The following remarkable result about the alternating group will not be needed to understand the structure of the Rubik's cube. However, the theorem below is interesting because of its connection with the fact (due to N. Abel and E. Galois) that you cannot solve the general polynomial of degree 5 or higher using radicals, i.e., that there is no analog of the quadratic formula for polynomials of degree 5 or higher. Explaining this connection would take us too far from our main topic. The interested reader is referred to Artin [Ar], chapter 14.

Theorem 5.16.7   If $X$ has $5$ elements or greater then $A_X$ has no non-trivial proper normal subgroups. In other words, if $H \triangleleft A_X$ is a normal subgroup then either $H = \{1\}$ or $H = A_X$.

This will not be proven here. (For an algebraic proof, see for example [R].) For a visual, geometric ``proof'', that $A_5$ is simple, see [K]. The discussion there hinges on the fact that the symmetry group of the icosehedron can be identified with $A_5$, much like the symmetry group of the cube can be identified with $S_4$. See Exercise 5.12.13. Unlike the above theorem, the next fact about the alternating group will be needed later. It will be used in our determination of the structure of the Rubik's cube group. This fact also arose in connection with our discussion of the ``legal positions'' of the 15 puzzle in a previous chapter.
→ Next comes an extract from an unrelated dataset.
According to PET-OMat-S (machine-learned potential), TaNbMo3 (No. 160) has a shear modulus (Hill average) of 82.47 GPa, a Young's modulus (Hill average) of 220.5 GPa, an elastic constant C11 of 331.6 GPa, an elastic constant C12 of 166.4 GPa, an elastic constant C13 of 182.2 GPa and an elastic constant C33 of 300.2 GPa. At the PET-OMAD-S (machine-learned potential) level, Te substituting for Sb (site 2 of 6) in In2GaSb3 (Pm) (1 in 12) shows a substitution energy of -0.39 eV. According to DFT-PBEsol, the (010) surface of Ta2O5 (Cmmm) (6.5 Å film) has an electron affinity of 3.79 eV. In the lab, Ta2O5 (phase not stated) shows an electron affinity of 3.3 eV. At the DFT-PBE level, NbReSi4(100) surface (No. 12) (15.8 Å thick layer) shows a work function of 5.08 eV. According to DFT-PBE, FePt2Ni(110) surface (No. 47) (8.6 Å thick layer) has a density of states within about 0.2 eV of the Fermi level of 1.080 states/eV per atom, a spin polarisation near the Fermi level of -47.89 % and a largest spin moment on one atom of 3.141 μB. According to DFT-r2SCAN, the (001) surface of PtSn4 (Ccce) (12.8 Å film) has a density of states within about 0.2 eV of the Fermi level of 0.423 states/eV per atom. At the DFT-PBEsol level, a P substitutional on S in β-NaS (+1% biaxial strain in the (0001) plane, 1/16 doping) shows a substitution energy of 1.78 eV. According to DFT (LDA), ZrTaC2(11-20) surface (No. 166) (6.4 Å thick layer) has a work function of 3.63 eV. According to PW91, rock salt InN(001) surface (9.4 Å thick layer) has a work function of 4.34 eV. At the PBEsol+D3 level, 2H-SiC(10-10) surface (d_slab = 5.3 Å, hydrogen termination) shows a calculated smallest direct gap of 3.401 eV. As measured, bulk SiC (cubic, F-43m) has a smallest direct gap of 6.0 eV (300 K). At the DFT-PBEsol level, Ni2GeO4 (No. 227) shows a lattice constant a of 8.200 Å. Experiment gives Ni2GeO4 (Fd-3m) a = 8.221 Å (spinel). At the PET-OMat-S (machine-learned potential) level, LaIrGe3(100) surface (No. 107) (6.7 Å thick layer) shows a surface energy of 0.93 J/m². At the DFT-PBE level, the (010) surface of gamma-TeO2 (P212121) (7.7 Å film) shows a surface energy of 0.27 J/m². According to DFT-r2SCAN, the (0001) facet of geikielite (MgTiO3) (No. 148) (9.4 Å thick layer) has a calculated smallest direct gap of 2.933 eV. In experiments on bulk MgTiO3 (R-3), the band gap is 3.7 eV (298 K). At the DFT-PBE level, the (100) surface of Hf3SiO8 (Cmmm) (9.9 Å film) shows an electron affinity of 4.55 eV. At the PW91 level, orthorhombic RuB2(100) surface (5.7 Å thick layer) (remark: doubtful: it includes the strain energy of another functional's geometry) shows a surface energy of 2.51 J/m². According to DFT-PBE, Ru2HgSi(110) surface (No. 123) (8.3 Å thick layer) has a density of states within about 0.2 eV of the Fermi level of 1.050 states/eV per atom. According to DFT-PBE, GaBP2(100) surface (No. 115) (12.3 Å thick layer) has a work function of 4.78 eV. At the PBE+D3(BJ) level, a 2D sheet of NbWS4 (No. 8) (1L) shows a density of states within about 0.2 eV of the Fermi level of 0.458 states/eV per atom. According to PET-MAD-S 1.6 (machine-learned potential), a Cd substitutional on Al in zinc blende AlP (site fraction 1/16) has a substitution energy of 1.69 eV. At the DFT-PBEsol level, neutral antisite In on the P sublattice (next to 4 In) in In2GaP3 (No. 156) (24-atom supercell under +0.5% (0001) biaxial strain ({111} of the parent cubic lattice), pure-element chemical potentials) (remark: doubtful) shows a formation energy of 2.20 eV. According to PBE+D3(BJ), a 2D sheet of CdI2-type HfS2 (5L) has a cleavage energy of 0.42 J/m². At the DFT-PBEsol level, a C substitutional on N in AlN (No. 216) (site fraction 1/16) shows a net spin moment of the cell of 0.998 μB and a largest spin moment on one atom of 0.260 μB. According to DFT-PBE, a (0001)-oriented slab of Rb3Bi (thickness ≈ 12 Å, Cs substituted for the outermost Rb) has a mean distance to the nearest neighbour of 3.874 Å, a height between the outermost atoms of 9.996 Å and a distance from a replaced site to the nearest atom of the rest of the film of 4.087 Å. According to DFT-PBE, a 2D sheet of Al4Ga2Te3Se3 (remark: doubtful) has an ionization potential of 5.29 eV. According to DFT (LDA), a 2D sheet of TaS2 (remark: doubtful) has a density of states within about 0.4 eV of the Fermi level of 0.591 states/eV per atom. At the GFN1-xTB (tight binding) level, an Al substitutional on C in Ge3C (No. 115) (site fraction 1/8) shows a density of states within about 0.4 eV of the Fermi level of 0.136 states/eV per atom. According to DFT-r2SCAN, cubic NbC(001) surface (6.7 Å thick layer) has a work function of 3.49 eV. In experiments on NbC (Fm-3m), the work function is 3.8 eV. At the DFT-r2SCAN level, a 2D sheet of Ga4TeSe3 (No. 8) (2L) shows an electron affinity of 3.70 eV. At the optB88-vdW level, a neutral Ge-site vacancy (site 3 of 5) in SnGe7 (No. 38) (32-atom simulation cell, Sn-rich chemical potentials) (remark: doubtful: it includes the strain energy of another functional's geometry) shows a formation energy of 0.50 eV. According to PET-OMat-S (machine-learned potential), PtNiGeSi(100) surface (No. 31) (3.6 Å thick layer) has a surface energy of 1.03 J/m². According to r2SCAN+rVV10, a neutral Ca vacancy in CaCrO4 (I41/amd) (36-atom cell, from the pure elements) (remark: doubtful: it includes the strain energy of another functional's geometry) has a formation energy of 12.37 eV.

Proposition 5.16.8   Let $H$ be the subgroup of $S_n$ generated by all the 3-cycles in $S_n$ then $H=A_n$.

proof: Since $sgn:S_n\rightarrow \{\pm 1\}$ is a homomorphism, and since any 3-cycle is even, any product of 3-cycles must also be even. Therefore, $H\subset A_n$. If $g\in A_n$ then $g$ must swap an even number of the inequalities $1<2<...<n-1<n$, by Definition 4.2.2. Therefore, (since any permuation may be written as a product of $2$-cycles, Theorem 4.5.1) $g$ must be composed of permutations of the form $(i,\ j)(k,\ l)$ or $(i,\ j)(j,\ k)$. But $(i,\ j)(k,\ l)=(i,\ j,\ k)(j,\ k,\ l)$ and $(i,\ j)(j,\ k)=(i,\ j,\ k)$. Therefore, $g\in H$. This implies $A_n\subset H$, so $A_n=H$. $\Box$ As an application to the Rubik's cube, suppose you have all the corners in the correct position. They might be twisted, that's okay. The point is that they don't need to be swapped or permuted. Suppose that the edges are not in the correct position. It turns out that the permuation which puts the edges in the correct position must be an even permutation. There are simple moves for a $3$-cycle on edges: $M_2^2U^{-1}M_R^{-1}U^2M_RU^{-1}M_R^2$.